Document extract
=== Begin Enclosure ===
Book News
Orange Prize finalists.
Hilary Mantel’s “Wolf Hall” and Barbara Kingsolver’s “The Lacuna” have been selected as two of six finalists in the Orange Prize for Fiction, whose winner takes home $46,100 and a bronze statuette called the Bessie.
The prize was established in 1996 to celebrate fiction by women worldwide. Mantel’s “Wolf Hall,” which has already won the Man Booker Prize for Fiction and a National Book Critics Circle award, traces the ascent of Thomas Cromwell, Henry VIII’s fixer. Kingsolver’s “The Lacuna” tells the story of a man torn between two nations, Mexico and the United States.
The other finalists are Rosie Alison for “The Very Thought of You”; Attica Locke for “Black Water Rising”; Lorrie Moore for “A Gate at the Stairs”; and Monique Roffey for “The White Woman on the Green Bicycle.”
The winner will be announced June 9 in London.
=== End Enclosure ===
Work request 1
Using the Book News text, explain in one sentence why the Orange Prize for Fiction was established.
Work request 2
List every Orange Prize finalist given in the Book News text, pairing each author with the title of her book.

Information shown
=== Begin Enclosure ===
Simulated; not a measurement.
{"formula": "Ca2BiVO6", "space_group": "Cmc2_1", "property": "point defect", "of": {"defect": "Sn on Bi's site"}, "method": {"name": "DD-RSH-CAM supercell at one k-point, with the atoms held where r²SCAN left them after a search in PBEsol, and corrected for its size", "program": "VASP 6.6.1, with our DFT code for the band gap and the permittivities, and pydefect 0.10.1 for the correction", "known_error": "Seventeen donors' levels were 0.19 eV from measured ones on average, but the six deeper than 0.1 eV were 0.4 off and the worst 1.7."}, "notes": ["Charges from +1 to −1 were calculated, in a supercell of 80 atoms whose images lie 10.5 Å apart. There, at one mean-value k-point, away from Γ, VASP relaxed nine defect structures with PBEsol, and then, with r²SCAN, the best at each charge that the defect held. A relaxation stops, often at its first step in the second functional, once it is predicted to gain under 4 meV more in the first or 8 meV in the second, and that gain is counted. One that runs out of steps may have up to 50 meV left. The size correction (after Kumagai and Oba) uses a static permittivity of 9.9 to 15.7 by axis.", "VASP then ran DD-RSH-CAM on three of the defect's structures and on the perfect cell, with the atoms held. Those are the states that were stable in r²SCAN or might become so, and the hybrid hasn't tested any other charge. The valence-band top is the perfect cell's highest level, moved by r²SCAN's step from its k-point to the true top, and the gap of 5.5 eV is DD-RSH-CAM's by our DFT code. These values leave out spin–orbit coupling, which hardly changes the ground state's gap. DD-RSH-CAM's share of exact exchange falls from 100% at short range to 26% at long range, which is the inverse of the crystal's electronic permittivity, and is half way between at 0.4 Å. Where a band edge is made of d levels whose shell isn't full, DD-RSH-CAM's gap can be far too wide: by 1 to 3 eV in the monoxides from MnO to NiO (Liu et al., 2020, J. Phys.: Condens. Matter 32, 015502). In our tests it is 0.7 eV too wide in TiO₂, whose shell is empty, and in LiCoO₂, whose cobalt has no moment, it is 6.5 eV where HSE06 gives 4.2.", "Only the nearest neighbours are listed, so longer bonds may be left out."], "caution": "Some of these results are doubtful; see the notes after them.", "structure": {"cell": {"a": 8.877, "b": 11.937, "c": 5.545}, "sites": [["Ca", "8b", 0.1965, 0.1064, 0], ["Bi", "4a", 0, 0.4099, 0.0139], ["V", "4a", 0, 0.1836, 0.4523], ["O", "4a", 0, 0.0534, 0.3216], ["O", "4a", 0, 0.1825, 0.7621], ["O", "8b", 0.1525, 0.496, 0.7532], ["O", "8b", 0.1559, 0.2475, 0.3343]], "relaxed_in": "r²SCAN", "starting_structure": "a calculated one from the Materials Project"}, "values": {"host_band_gap_eV": 5.47, "stable_charges": [1, 0, -1], "transition_levels": [{"charges": "+1/0", "above_valence_band_eV": 2.95, "below_conduction_band_eV": 2.53}, {"charges": "0/-1", "above_valence_band_eV": 3.06, "below_conduction_band_eV": 2.42}]}, "ground_state": {"method": "r²SCAN", "program": "our DFT code", "energy_above_hull_meV_per_atom": 0, "magnetic_order": "none"}, "notes_on_the_results": {"notes": ["As the Fermi level rises through the gap, the defect's charge goes from +1 to 0, then −1. (+1/0) lies 2.95 eV above the valence-band top and 2.53 eV below the conduction-band bottom. (0/−1) lies 3.06 eV above the valence-band top and 2.42 eV below the conduction-band bottom.", "Counting from the valence-band top, the study from r²SCAN's energies, in HSE06's gap of 4.2 eV, has (+1/0) at 2.05 eV; (0/−1) at 2.23 eV. That puts (+1/0) 2.15 eV and (0/−1) 1.97 eV below HSE06's conduction-band bottom.", "At a charge of −1, it has 4 O at 2.23 Å, where Bi had 4 O at 2.20 to 2.23 Å. At a charge of 0, with one unpaired electron and 50% of the atoms' spin on one Sn, it has 4 O at 2.10 Å, where Bi had 4 O at 2.20 to 2.23 Å. At a charge of +1, it has 5 O at 2.02 to 2.10 Å, where Bi had 4 O at 2.20 to 2.23 Å, and lies 0.4 Å off the site, and one O atom has moved 0.9 Å towards the defect's site.", "At a charge of +1, DD-RSH-CAM leaves a force of 0.9 eV/Å, net of any in the perfect cell, on an atom, so that state might gain up to some tenths of an eV by relaxing.", "The charge 0 is stable by only 0.05 eV, which is within this method's error, so it may not be stable at all.", "The remaining notes are on the crystal's structure and ground state.", "Without spin–orbit coupling, a wide gap in r²SCAN of an oxide of Bi is typically within about 10% of the measured edge of absorption."]}, "run_times": {"this_property": ["Our DFT code, r²SCAN DFPT permittivity and Born charges with their ground state (20 atoms, 36 k-points, further k-points of its own for the field's response): 95 s on 4 vCPUs (Intel Xeon Platinum 8175M).", "Our DFT code, RPA@r²SCAN dielectric matrix at one q-point with its ground state (20 atoms, 2 k-points, 1,226 empty bands, 150 eV screening cutoff): 18 s on 16 vCPUs (AMD EPYC).", "Our DFT code, DD-RSH-CAM single point (20 atoms, 36 k-points): 70 s on 16 vCPUs (AMD EPYC).", "Our DFT code, DD-RSH-CAM's screened stand-in single point with band energies (20 atoms, 36 k-points, bands at 4 k-points): 2.2 min on 16 vCPUs (AMD EPYC).", "Our DFT code, r²SCAN single point (20 atoms, 36 k-points): 10 s on 4 vCPUs (AMD EPYC 9R45).", "Our DFT code, HSE06 single point with band energies (20 atoms, 36 k-points, bands at 4 k-points): 1.8 min on 16 vCPUs (AMD EPYC).", "Our DFT code, r²SCAN single point with band energies (20 atoms, 64 k-points, bands at 4 k-points): 21 s on 4 vCPUs (Intel Xeon 6975P-C).", "Our DFT code, r²SCAN DFPT Γ-point phonons, permittivity and Born charges with their ground state (20 atoms, 36 k-points, further k-points of its own for the field's response): 6 s on one H100 GPU.", "pydefect, finite-size charge corrections, 10 runs: 2 to 3 s each on 4 vCPUs, summing to 27 s.", "Its runs, timed or not, include those on the perfect crystal, and the semilocal search for the defect's structures."]}}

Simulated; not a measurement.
{"formula": "Li3Fe2(PO4)3", "space_group": "R-3", "property": "magnetocrystalline anisotropy and orbital moments", "method": {"name": "r²SCAN with spin–orbit coupling, by second variation with a local stand-in for r²SCAN's exchange–correlation kernel in the spins' response", "program": "dft", "known_error": "On insulators with first-row d³ or high-spin d⁵ ions in our tests, it missed the measured anisotropy by up to 0.35 meV per magnetic atom."}, "notes": ["In the calculated order, spins are opposed in all of the Fe1–Fe2 pairs at 4.56 Å and in none of the Fe1–Fe1 pairs at 4.86 Å. An element's sites are numbered as they come in the structure. The real crystal's pattern can be another.", "Orbital moments are means over a site's atoms, within atomic spheres, in second variation, and positive where parallel to the atom's spin.", "The finest k-mesh has 200 points, with 242 empty bands and a smearing of 0.05 eV.", "The anisotropy is for 0 K, and includes the dipolar energy. We haven't tested the orbital moments against measurements.", "The remaining notes are on the crystal's structure and ground state.", "A real form can lie above another if it is made at high pressure or temperature. DFT can also misrank two forms, as r²SCAN puts rutile above anatase, and hcp Co above bcc.", "In our tests on oxides, the gap in r²SCAN with a U missed measured ones by 0.5 eV on average, and was about as often too wide as too narrow.", "r²SCAN+U can choose the wrong magnetic order, or give one to a crystal that really has none."], "caution": "Some of these results are doubtful; see the notes after them.", "values": {"anisotropy_constant_MJ_per_m3": -0.053, "anisotropy_energy_meV_per_magnetic_atom": -0.037, "easy_plane_at_right_angles_to": "c", "direction_is_clear_of_the_known_error": false, "orbital_moments_μB": {"spins along c": {"Fe1": 0.011, "Fe2": 0.01}, "spins along a": {"Fe1": 0.012, "Fe2": 0.01}}}, "structure": {"cell": {"a": 8.336, "c": 22.517}, "sites": [["Li", "18f", 0.0206, 0.3825, 0.2147], ["Fe", "6c", 0, 0, 0.151], ["Fe", "6c", 0, 0, 0.3537], ["P", "18f", -0.0004, 0.7086, 0.25], ["O", "18f", 0.0031, 0.1981, 0.6932], ["O", "18f", 0.0506, 0.8362, 0.5882], ["O", "18f", 0.0927, 0.8545, 0.1986], ["O", "18f", 0.0973, 0.8655, 0.8974]], "relaxed_in": "r²SCAN+U (U = 2.5 eV on Fe)", "starting_structure": "a measured one from the Crystallography Open Database"}, "ground_state": {"method": "r²SCAN+U", "program": "dft", "energy_above_hull_meV_per_atom": 6, "magnetic_order": "ferrimagnetic"}, "notes_on_the_results": {"notes": ["Spin–orbit coupling is added to the collinear state by second variation. In r²SCAN the spin moments within atomic spheres are Fe1 3.98, Fe2 −3.97, O1 −0.08, O2 −0.05, O3 0.08, O4 0.08 μB. This calculation leaves out the U, so its moments and gap differ from the ground state's. Without spin–orbit coupling, and on a rough k-mesh, the gap is about 2.0 eV.", "The spins come out lying in the plane at right angles to c. Along c they cost 0.0371 meV per magnetic atom more, so K = −0.053 MJ/m³. K is less than semilocal functionals usually miss by in an insulator, so which direction is easier isn't settled.", "In meV per magnetic atom, the energy along a less that along c is made of −0.0007 from spin–orbit coupling in second variation and −0.0364 from the dipolar fields of every atom's moment, an anion's too (without a sample's shape). Half the change in each element's spin–orbit energy is Li +0.0000, Fe −0.0032, P +0.0007, O +0.0018. That splits what two elements cause together equally between them, and would add up to the first part if second order were exact.", "The remaining notes are on the crystal's structure and ground state.", "The crystal lies 6 meV per atom above another structure of this formula, one from the Materials Project in space group P2_1/c.", "Its opposed Fe moments are equal, as in an antiferromagnet, and it counts as ferrimagnetic only because no symmetry relates their sites."]}, "run_times": {"this_property": ["r²SCAN single point with force-theorem magnetic anisotropy, 2 runs (40 atoms, 25 k-points, spin-polarised): 45 s and 1.9 min (200-point k-mesh for the non-self-consistent bands) on 16 vCPUs (AMD EPYC).", "pymatgen, Ewald sums of magnetic dipoles: 1 s on 4 vCPUs (AMD EPYC).", "Together these used 42 vCPU-minutes."]}}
=== End Enclosure ===
Answer area 1
The prize was established in 1996 to celebrate fiction by women worldwide.

Answer area 2
- Hilary Mantel, “Wolf Hall”
- Barbara Kingsolver, “The Lacuna”
- Rosie Alison, “The Very Thought of You”
- Attica Locke, “Black Water Rising”
- Lorrie Moore, “A Gate at the Stairs”
- Monique Roffey, “The White Woman on the Green Bicycle”